[SUPPLIED TEXT]

:::::

Add a Job Status enum + scheduler refactoring by AlexJones0 · Pull Request #92 · lowRISC/dvsim

AlexJones0 · 2026-01-30T17:09:46Z

This PR performs some small cleanup of the scheduler in preparation for potential larger-scale changes. Specifically, it aims to fix any outstanding pyright and ruff check failures that exist within the scheduler itself, to provide a good base for further refactoring or modification.

One other clear deficiency in the design that I wanted to address was the use of a string (always a single upper-case character) like "D", "P" or "K" to refer to the Job status, rather than the more standard Enumerated type. An enum would improve readability & ergonomics, and add stricter typing of status values - so I've opted to make this change, which is quite wide-spread (albeit simple).

:::::

[THE TASK] List every single upper-case character that the pull request text about a Job Status enum quotes as an example of a string used to refer to the Job status.

:::::

{"compound": "CH₃C(CH)C(CH)CH₃ + O → CH₃C(C)C(CH)CH₃ + OH reaction with all species adsorbed on Ru(101̄1)", "method": "harmonic transition-state theory on rev-vdW-DF2", "remark": "this method missed its lab check on barriers", "log₁₀(k_1/s⁻¹), forward step, per site with θ = 1 for each adsorbed reactant, T = 200 °C": 1.2, "log₁₀(k_1/s⁻¹), forward step, per site with θ = 1 for each adsorbed reactant, T = 300 °C": 3.4, "log₁₀(k_1/s⁻¹), forward step, per site with θ = 1 for each adsorbed reactant, T = 400 °C": 4.9, "log₁₀(k_−1/s⁻¹), reverse step, per site with θ = 1 for each reacting adsorbate, T = 300 °C": 2.5}
{"compound": "MoO(OH)(ads) → MoO₂(ads) + H(ads) on the Mo(321) surface", "method": "harmonic transition-state theory on RPBE//rev-vdW-DF2", "log10(k_1/s⁻¹), forward step, T = 200 °C": 8.9, "log10(k_1/s⁻¹), forward step, T = 300 °C": 9.6, "log10(k_1/s⁻¹), forward step, T = 400 °C": 10.1, "log₁₀(k_−1/s⁻¹), reverse step, per site with θ = 1 for each reacting adsorbate, T = 300 °C": -2.0}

{"formula": "amorphous In-Ga-Zn oxide (In:Ga:Zn = 1:3:2)", "case": "O atom (bonded to 1 In and 2 Ga; 3.07 Å from the defect) at interstitial H (charge -1; as a hydroxyl; nearest metals Ga at 2.4 Å, In at 2.7 Å, In at 2.8 Å, Ga at 3.1 Å and Zn at 3.4 Å)", "xc": "r2SCAN", "remark": "not checked against measurements; a learned potential made the glass; metals trap two of the electrons, and in HSE06 such forms are almost never as stable as charge +1; without the cell's charged background, about 0.2 eV higher per unit of positive charge; with the core hole its sign may differ", "O 1s XPS binding energy shift (initial-state approximation) referenced to the mean of all O sites in the defect-free film [eV]": 0.03, "initial-state O 1s core-level binding energy shift relative to the same atom in the defect-free structure [eV]": 0.00}
{"formula": "WSi2", "sg": "I4/mmm", "case": "C11b structure, under a constant hydrostatic tension of 2 GPa, in shear on (110) along [1-11], other stresses relaxed, stress and strain counted from the hydrostatic state", "xc": "r2SCAN", "strain enthalpy at 1.4% shear strain [meV atom⁻¹]": 1.7, "strain enthalpy at 3.5% shear strain [meV atom⁻¹]": 10.4, "strain enthalpy at 7% shear strain [meV atom⁻¹]": 40.8, "strain enthalpy at 10.5% shear strain [meV atom⁻¹]": 89.6, "strain enthalpy at 14% shear strain [meV atom⁻¹]": 153.5, "strain enthalpy at 17.5% shear strain [meV atom⁻¹]": 228.9}
{"formula": "cassiterite (tin dioxide)", "case": "Sn-site Sb neighboring Sn-site In, charge 0, atom: O with 1 Sb at 1.96 Å, 1 Sn at 2.06 Å and 1 In at 2.19 Å, 2.0 Å from the defect", "xc": "HSE06 ΔSCF on r2SCAN geometries", "remark": "such values missed their lab check", "O 1s core-level shift (CLS) referenced to the ideal bulk crystal [eV]": 0.06}
{"formula": "gas-phase reaction Zn(C2H5)I → ZnI + C2H5", "xc": "a collision-limit estimate on ωB97M(2)//PBE0-D3(BJ) with Lindemann falloff", "remark": "not checked against measurements", "log10 of the upper limit to the rate constant in s⁻¹ at 300 °C in 100 Pa of N2": -7.8}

According to PW91, CuAu-ordered AlGaN2 in P-4m2 (remark: doubtful: it includes the strain energy of another functional's geometry) has an energy of mixing from GaN and AlN in the F-43m structure of 2.367 meV/atom. According to PET-OMAD-S (machine-learned potential), the aluminum gallium nitride Al3GaN4 in P-43m, no. 215 has an energy of mixing from GaN and AlN in the F-43m structure of -2.099 meV/atom.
Formula, System, Theory, Remark, Thermochemical threshold energy at 0 K [eV]
gas-phase dissociative ionization e⁻ + Fe(dmbd)(CO)2 → Fe(dmbd)(CO) + CO⁺ + 2 e⁻, "dmbd: 2,3-dimethylbutadiene", B2GP-PLYP-D3(BJ)//ωB97X-D3(BJ), not checked against measurements; a ground state's spin is unsure; spin-contaminated, 15.21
NF3 on Si(100)-(2×1) with each dimer atom capped by a single H, coverage 0.85 per nm², reacted: split into NF (on Si) and 2 × F (on Si), 2 F-N bonds opened by rev-vdW-DF2//r2SCAN+rVV10 (remark: not checked against measurements; other products may be lower) -> ΔE_ads, reactive, from the gas phase (exothermic < 0) -6.68 eV
Al(NMe2)3 adsorbed on amorphous Al2O3 with 7.2 OH per nm², coverage 0.90 per nm², reacted: AlC6H19N3 (with H from the surface, on Al and O) by rev-vdW-DF2//r2SCAN+rVV10 (remark: not checked against measurements; one small patch, and a learned potential made the glass; counts from the monomer, though the vapour can be largely dimers; the surface is metastable, as it has a lower form; other products may be lower) -> ΔE_ads, reactive, from the gas phase (exothermic < 0) -3.03 eV
BuNH2 adsorbed on hydroxylated anatase TiO2(001), with 4.7 terminal OH per nm², coverage 0.78 per nm², reacted: C4H12N (with H from the surface, unbound) by ωB97M-V//r2SCAN+rVV10 (remark: not checked against measurements; the real surface's reconstruction is left out; other products may be lower) -> ΔE_ads, reactive, from the gas phase (exothermic < 0) -1.30 eV
Si2H6 on bare beta-Ga2O3(010), coverage 0.73 per nm², reacted: split into Si2H5 (on O) and H (on Ga), 1 Si-H bond opened by HSE06-D3//r2SCAN+rVV10 (remark: not checked against measurements; the surface is metastable, as it has a lower form; other products may be lower) -> ΔE_ads, reactive, from the gas phase (exothermic < 0) -2.77 eV
Hf(NMe2)4 adsorbed on Ge(100)-(2×1), with one Cl on each dimer atom, coverage 0.78 per nm², reacted: HfC8H24N4Cl (with Cl from the surface, on Ge) by rev-vdW-DF2//r2SCAN+rVV10 (remark: not checked against measurements; other products may be lower) -> ΔE_ads, reactive, from the gas phase (exothermic < 0) -1.07 eV
GaMe3 adsorbed on Ir(111), with a quarter layer of O in fcc hollows (2×2), coverage 0.98 per nm², reacted: split into GaCH3 (on Ir) and 2 × CH3 (on Ir), 2 Ga-C bonds opened by vdW-DF2 (remark: not checked against measurements; other products may be lower) -> ΔE_ads, reactive, from the gas phase (exothermic < 0) -2.03 eV
TiCl4 on the wurtzite ZnO (10-10) surface, bare, coverage 0.75 per nm², reacted: split into TiCl3 (on O and Zn) and Cl (on Zn), 1 Ti-Cl bond opened by r2SCAN+rVV10 (remark: not checked against measurements; other products may be lower) -> ΔE_ads, reactive, from the gas phase (exothermic < 0) -3.44 eV
ClF3 on hydroxylated α-cristobalite SiO2(101) with 4.9 Q3 silanols per nm², coverage 0.61 per nm², reacted: split into OHF2Cl (with OH from the surface, unbound) and F (on Si), 1 Cl-F bond opened by rev-vdW-DF2//r2SCAN+rVV10 (remark: the same calculation in r2SCAN+rVV10 missed its lab check; other products may be lower) -> ΔE_ads, reactive, from the gas phase (exothermic < 0) -1.00 eV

:::::

[REPLY TO THE TASK] "D", "P" and "K"